#### Task item A:
List every software tool or service named in the paragraph of the GitHub Actions post that starts with "Until very recently".
#### Task item B:
How long does the GitHub Actions post say it takes to read? Please answer in a few words.

#### Passage for review:
++++

Leveraging GitHub Actions for CI/CD

posted | about 6 minutes to read

tags: github actions continuous integration continuous delivery devops django

I did promise a couple posts ago that I would be writing a post on this, and while I know it’s been almost a month since then, I wanted to make sure I took the time and really did the topic justice.

Until very recently, I was leveraging Jenkins CI for my continuous integration/continuous delivery needs for the web projects that I maintain. It worked fine, but it really was way too much for what I was using it for, and I wanted to stop paying for a separate CI server1. I was already leveraging serverless CI for my blog using AWS CodeCommit, but I really wanted to keep my primary project publicly accessible, and the best way to do that for me was to leave it on GitHub. Since GitHub had a free, built-in CI option in the form of GitHub Actions, that seemed like the best option in this case - plus, being able to leverage other people’s prebuilt actions was a very neat thing that allowed me to really granularize the deployment process and build more robust workflows than what I had had previously.

++++

#### Extracted material:
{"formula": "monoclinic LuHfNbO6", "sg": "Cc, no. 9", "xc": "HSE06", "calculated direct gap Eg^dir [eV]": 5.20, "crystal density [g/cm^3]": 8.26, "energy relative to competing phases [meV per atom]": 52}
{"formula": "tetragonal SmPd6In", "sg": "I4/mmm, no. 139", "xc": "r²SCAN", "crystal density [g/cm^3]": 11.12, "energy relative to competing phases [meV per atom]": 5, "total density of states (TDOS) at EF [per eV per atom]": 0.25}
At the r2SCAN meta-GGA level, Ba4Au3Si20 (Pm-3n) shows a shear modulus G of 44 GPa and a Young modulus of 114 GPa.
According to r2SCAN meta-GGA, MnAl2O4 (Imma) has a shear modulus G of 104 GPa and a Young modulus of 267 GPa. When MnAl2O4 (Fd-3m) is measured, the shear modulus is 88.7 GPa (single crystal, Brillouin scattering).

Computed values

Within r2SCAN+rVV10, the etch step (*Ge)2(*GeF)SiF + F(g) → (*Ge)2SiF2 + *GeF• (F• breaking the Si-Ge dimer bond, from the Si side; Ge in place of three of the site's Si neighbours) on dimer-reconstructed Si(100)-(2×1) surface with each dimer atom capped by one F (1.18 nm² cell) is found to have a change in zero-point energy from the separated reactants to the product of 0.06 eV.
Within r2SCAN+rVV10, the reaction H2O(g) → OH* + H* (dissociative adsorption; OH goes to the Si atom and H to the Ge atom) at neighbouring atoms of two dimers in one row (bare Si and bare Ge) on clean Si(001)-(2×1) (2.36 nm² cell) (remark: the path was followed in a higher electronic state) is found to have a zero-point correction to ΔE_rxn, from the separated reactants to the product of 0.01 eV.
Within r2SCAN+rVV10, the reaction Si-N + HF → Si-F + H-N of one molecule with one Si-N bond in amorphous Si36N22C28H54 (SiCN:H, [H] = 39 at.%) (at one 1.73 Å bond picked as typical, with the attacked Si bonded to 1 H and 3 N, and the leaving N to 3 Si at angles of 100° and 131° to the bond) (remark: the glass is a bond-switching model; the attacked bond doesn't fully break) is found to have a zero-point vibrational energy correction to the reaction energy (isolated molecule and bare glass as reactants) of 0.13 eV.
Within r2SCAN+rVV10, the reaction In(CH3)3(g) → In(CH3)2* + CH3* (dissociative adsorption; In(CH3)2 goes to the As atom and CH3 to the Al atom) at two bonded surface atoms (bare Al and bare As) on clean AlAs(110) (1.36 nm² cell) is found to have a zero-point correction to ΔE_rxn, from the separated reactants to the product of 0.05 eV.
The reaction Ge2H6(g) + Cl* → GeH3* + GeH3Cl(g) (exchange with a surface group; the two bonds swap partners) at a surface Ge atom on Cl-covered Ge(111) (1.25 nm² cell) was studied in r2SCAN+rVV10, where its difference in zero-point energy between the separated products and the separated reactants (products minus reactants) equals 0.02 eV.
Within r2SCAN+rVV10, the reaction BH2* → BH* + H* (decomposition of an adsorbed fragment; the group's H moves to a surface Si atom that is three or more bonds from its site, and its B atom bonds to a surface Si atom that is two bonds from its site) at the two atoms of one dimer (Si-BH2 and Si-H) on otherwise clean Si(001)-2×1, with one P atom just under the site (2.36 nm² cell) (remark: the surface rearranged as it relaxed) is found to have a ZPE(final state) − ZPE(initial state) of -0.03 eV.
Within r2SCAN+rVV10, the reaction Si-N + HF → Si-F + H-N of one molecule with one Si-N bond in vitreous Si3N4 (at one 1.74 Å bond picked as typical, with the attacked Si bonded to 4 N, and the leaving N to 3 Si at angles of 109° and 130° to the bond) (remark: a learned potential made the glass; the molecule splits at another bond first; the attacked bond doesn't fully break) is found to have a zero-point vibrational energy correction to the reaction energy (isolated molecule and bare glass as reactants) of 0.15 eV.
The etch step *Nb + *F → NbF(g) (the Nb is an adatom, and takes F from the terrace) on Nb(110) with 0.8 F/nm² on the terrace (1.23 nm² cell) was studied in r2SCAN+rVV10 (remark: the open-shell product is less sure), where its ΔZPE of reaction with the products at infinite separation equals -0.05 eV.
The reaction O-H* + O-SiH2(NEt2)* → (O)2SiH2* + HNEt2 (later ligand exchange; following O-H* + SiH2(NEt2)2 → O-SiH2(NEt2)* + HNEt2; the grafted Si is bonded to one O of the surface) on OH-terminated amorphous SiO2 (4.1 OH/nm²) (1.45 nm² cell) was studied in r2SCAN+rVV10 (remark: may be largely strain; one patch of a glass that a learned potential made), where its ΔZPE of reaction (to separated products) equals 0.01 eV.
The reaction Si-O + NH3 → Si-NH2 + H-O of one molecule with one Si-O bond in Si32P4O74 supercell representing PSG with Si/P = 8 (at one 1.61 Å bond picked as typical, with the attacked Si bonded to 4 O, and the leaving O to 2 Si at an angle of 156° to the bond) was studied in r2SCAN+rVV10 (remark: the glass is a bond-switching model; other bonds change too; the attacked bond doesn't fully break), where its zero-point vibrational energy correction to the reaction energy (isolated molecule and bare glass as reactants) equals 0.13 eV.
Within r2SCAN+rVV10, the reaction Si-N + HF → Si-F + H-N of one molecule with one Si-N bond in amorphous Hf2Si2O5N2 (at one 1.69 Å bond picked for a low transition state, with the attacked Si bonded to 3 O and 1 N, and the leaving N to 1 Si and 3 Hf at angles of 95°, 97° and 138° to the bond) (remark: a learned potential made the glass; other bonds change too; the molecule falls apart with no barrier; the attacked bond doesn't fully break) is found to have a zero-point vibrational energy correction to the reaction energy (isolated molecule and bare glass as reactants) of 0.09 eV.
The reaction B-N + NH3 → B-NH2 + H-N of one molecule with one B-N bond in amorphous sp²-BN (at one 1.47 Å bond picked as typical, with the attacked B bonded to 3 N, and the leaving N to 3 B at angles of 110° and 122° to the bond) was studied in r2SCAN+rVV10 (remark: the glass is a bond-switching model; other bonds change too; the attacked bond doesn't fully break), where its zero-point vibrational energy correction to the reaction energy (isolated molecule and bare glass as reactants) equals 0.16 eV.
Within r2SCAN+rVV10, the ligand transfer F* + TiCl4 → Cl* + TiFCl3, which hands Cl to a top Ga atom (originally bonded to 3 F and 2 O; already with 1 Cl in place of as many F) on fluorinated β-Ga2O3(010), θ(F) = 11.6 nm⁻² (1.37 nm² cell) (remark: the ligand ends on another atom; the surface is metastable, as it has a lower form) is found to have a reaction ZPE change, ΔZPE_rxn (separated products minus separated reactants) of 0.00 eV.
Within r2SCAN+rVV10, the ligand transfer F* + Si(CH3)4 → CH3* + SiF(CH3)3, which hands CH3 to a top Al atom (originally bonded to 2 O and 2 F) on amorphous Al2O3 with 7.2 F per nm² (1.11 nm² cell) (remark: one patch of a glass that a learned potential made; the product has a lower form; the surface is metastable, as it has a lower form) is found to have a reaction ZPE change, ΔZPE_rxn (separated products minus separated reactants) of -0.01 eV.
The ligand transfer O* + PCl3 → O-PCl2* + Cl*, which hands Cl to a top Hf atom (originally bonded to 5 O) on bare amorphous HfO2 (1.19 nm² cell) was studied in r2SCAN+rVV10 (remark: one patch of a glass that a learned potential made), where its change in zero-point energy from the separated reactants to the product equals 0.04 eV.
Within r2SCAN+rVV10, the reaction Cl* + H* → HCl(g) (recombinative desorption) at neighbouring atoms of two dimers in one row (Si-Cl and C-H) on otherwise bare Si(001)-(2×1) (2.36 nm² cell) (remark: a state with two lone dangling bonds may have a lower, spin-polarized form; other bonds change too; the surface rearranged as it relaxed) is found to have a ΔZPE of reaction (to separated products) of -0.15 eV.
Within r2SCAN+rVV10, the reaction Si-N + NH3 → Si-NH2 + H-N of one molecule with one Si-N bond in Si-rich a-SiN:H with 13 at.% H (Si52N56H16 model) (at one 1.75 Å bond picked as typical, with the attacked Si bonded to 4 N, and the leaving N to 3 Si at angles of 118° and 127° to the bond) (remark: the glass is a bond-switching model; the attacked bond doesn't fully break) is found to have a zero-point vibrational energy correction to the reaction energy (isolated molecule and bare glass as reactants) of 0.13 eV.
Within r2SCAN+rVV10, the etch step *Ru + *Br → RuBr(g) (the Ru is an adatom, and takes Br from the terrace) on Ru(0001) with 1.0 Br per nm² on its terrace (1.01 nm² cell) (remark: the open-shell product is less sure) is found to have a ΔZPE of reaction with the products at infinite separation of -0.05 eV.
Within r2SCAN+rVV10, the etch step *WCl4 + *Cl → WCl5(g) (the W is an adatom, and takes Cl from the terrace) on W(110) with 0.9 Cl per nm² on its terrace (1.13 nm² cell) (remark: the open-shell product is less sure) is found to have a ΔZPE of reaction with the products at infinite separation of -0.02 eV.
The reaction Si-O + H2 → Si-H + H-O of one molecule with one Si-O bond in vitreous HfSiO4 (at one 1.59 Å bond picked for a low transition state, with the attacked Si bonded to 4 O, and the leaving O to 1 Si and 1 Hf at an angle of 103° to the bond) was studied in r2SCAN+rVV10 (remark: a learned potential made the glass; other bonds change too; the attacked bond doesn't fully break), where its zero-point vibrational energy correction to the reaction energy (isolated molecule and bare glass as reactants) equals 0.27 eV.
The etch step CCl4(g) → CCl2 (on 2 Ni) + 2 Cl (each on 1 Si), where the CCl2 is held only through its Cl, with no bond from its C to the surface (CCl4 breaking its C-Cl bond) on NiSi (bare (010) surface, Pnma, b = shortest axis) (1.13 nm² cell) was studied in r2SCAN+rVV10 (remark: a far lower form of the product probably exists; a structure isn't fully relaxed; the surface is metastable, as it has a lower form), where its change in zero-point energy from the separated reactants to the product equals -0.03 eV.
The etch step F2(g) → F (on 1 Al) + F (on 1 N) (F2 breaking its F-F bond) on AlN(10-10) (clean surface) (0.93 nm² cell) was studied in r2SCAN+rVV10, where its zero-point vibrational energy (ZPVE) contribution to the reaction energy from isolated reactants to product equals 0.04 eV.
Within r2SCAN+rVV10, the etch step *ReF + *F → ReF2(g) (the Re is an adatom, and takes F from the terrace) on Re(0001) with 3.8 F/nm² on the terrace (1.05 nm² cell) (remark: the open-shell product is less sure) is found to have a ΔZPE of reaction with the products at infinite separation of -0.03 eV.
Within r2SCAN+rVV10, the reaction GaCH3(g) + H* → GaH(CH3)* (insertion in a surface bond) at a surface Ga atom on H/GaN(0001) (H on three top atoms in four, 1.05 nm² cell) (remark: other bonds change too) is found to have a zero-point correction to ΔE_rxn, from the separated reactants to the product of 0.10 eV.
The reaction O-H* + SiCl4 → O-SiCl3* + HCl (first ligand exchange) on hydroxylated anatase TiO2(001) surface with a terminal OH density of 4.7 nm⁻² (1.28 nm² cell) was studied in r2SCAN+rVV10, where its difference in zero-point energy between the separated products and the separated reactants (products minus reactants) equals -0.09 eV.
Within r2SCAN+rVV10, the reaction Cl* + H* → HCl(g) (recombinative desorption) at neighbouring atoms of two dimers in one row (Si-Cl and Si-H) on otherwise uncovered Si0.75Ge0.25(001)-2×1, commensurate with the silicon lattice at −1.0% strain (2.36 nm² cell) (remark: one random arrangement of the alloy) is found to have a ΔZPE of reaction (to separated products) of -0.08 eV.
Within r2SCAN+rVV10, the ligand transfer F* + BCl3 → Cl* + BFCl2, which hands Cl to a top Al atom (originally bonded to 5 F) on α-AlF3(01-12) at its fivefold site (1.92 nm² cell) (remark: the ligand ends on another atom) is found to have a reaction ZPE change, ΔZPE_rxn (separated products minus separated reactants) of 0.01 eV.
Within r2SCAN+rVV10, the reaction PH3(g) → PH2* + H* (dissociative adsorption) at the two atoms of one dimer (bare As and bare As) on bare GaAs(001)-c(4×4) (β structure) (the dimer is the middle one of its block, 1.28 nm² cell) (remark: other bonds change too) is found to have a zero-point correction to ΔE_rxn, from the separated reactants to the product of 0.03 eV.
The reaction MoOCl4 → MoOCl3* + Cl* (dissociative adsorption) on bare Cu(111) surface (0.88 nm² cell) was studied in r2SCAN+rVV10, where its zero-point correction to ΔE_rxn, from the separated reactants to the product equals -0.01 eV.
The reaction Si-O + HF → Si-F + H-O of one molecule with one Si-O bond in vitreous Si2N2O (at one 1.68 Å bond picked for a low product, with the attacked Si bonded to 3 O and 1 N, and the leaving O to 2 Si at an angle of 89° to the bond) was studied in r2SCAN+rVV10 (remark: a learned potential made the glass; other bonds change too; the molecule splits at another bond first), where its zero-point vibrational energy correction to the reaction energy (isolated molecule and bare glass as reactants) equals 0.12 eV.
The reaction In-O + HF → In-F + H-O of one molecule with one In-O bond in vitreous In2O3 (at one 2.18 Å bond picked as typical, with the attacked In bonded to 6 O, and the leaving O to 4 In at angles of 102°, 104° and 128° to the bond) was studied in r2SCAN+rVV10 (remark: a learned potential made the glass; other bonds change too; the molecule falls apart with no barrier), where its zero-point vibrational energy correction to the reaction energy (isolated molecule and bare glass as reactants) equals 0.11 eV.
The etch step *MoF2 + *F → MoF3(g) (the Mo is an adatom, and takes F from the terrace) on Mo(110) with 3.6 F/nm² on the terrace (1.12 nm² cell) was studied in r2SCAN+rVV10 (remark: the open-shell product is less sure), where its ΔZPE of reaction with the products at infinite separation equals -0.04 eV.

++++

#### Written reply A:
Jenkins CI, AWS CodeCommit, GitHub, GitHub Actions

#### Written reply B:
About 6 minutes